A privilege log is the document accompanying a discovery production that lists every document withheld for privilege — providing enough information for opposing counsel and the court to evaluate the privilege claim without revealing the protected substance. Federal Rule of Civil Procedure 26(b)(5)(A) requires it; most state rules and international equivalents impose similar obligations. Done well, the privilege log withstands challenges; done poorly, it triggers motion practice and (worst case) waiver findings.
The two privilege log formats
Document-by-document log
The default in most US federal litigation. One row per withheld document, with metadata that lets opposing counsel evaluate the claim:
| Field | Required content |
|---|---|
| Bates number | Unique identifier in the production |
| Date | Document date or transmission date |
| Author | Originating attorney or party |
| Recipients (To / Cc / Bcc) | All recipients including type designation |
| Document type | Email, memo, draft contract, etc. |
| Subject matter | General topic without revealing substance |
| Basis for privilege | Attorney-client / work product / other |
| Description of privilege | Brief explanation of why protected |
A typical large-matter privilege log can contain thousands of entries; one entry per email in a privileged thread (not one per thread).

========================================

Decide whether each statement agrees with the privilege log guide above. Answer yes or no for each, and quote the deciding words.
(a) The document-by-document log is the default in most US federal litigation.
(b) The recipients field may leave out anyone who was only copied on the document.
(c) An email thread that is privileged gets a single entry covering the whole thread.

**Data provided**
========================================

# Properties predicted by machine learning for real and hypothetical materials

According to ML-r²SCAN+rVV10 with HSE06 band edges, orthorhombic scandium monogermanide (001) on top of cubic strontium oxide (100) (remark: this method failed a lab check) has a Schottky barrier to the conduction band of 0.99 eV.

========================================

**Problem solution**
(a) Yes: "The default in most US federal litigation."
(b) No: "All recipients including type designation"
(c) No: "one entry per email in a privileged thread (not one per thread)"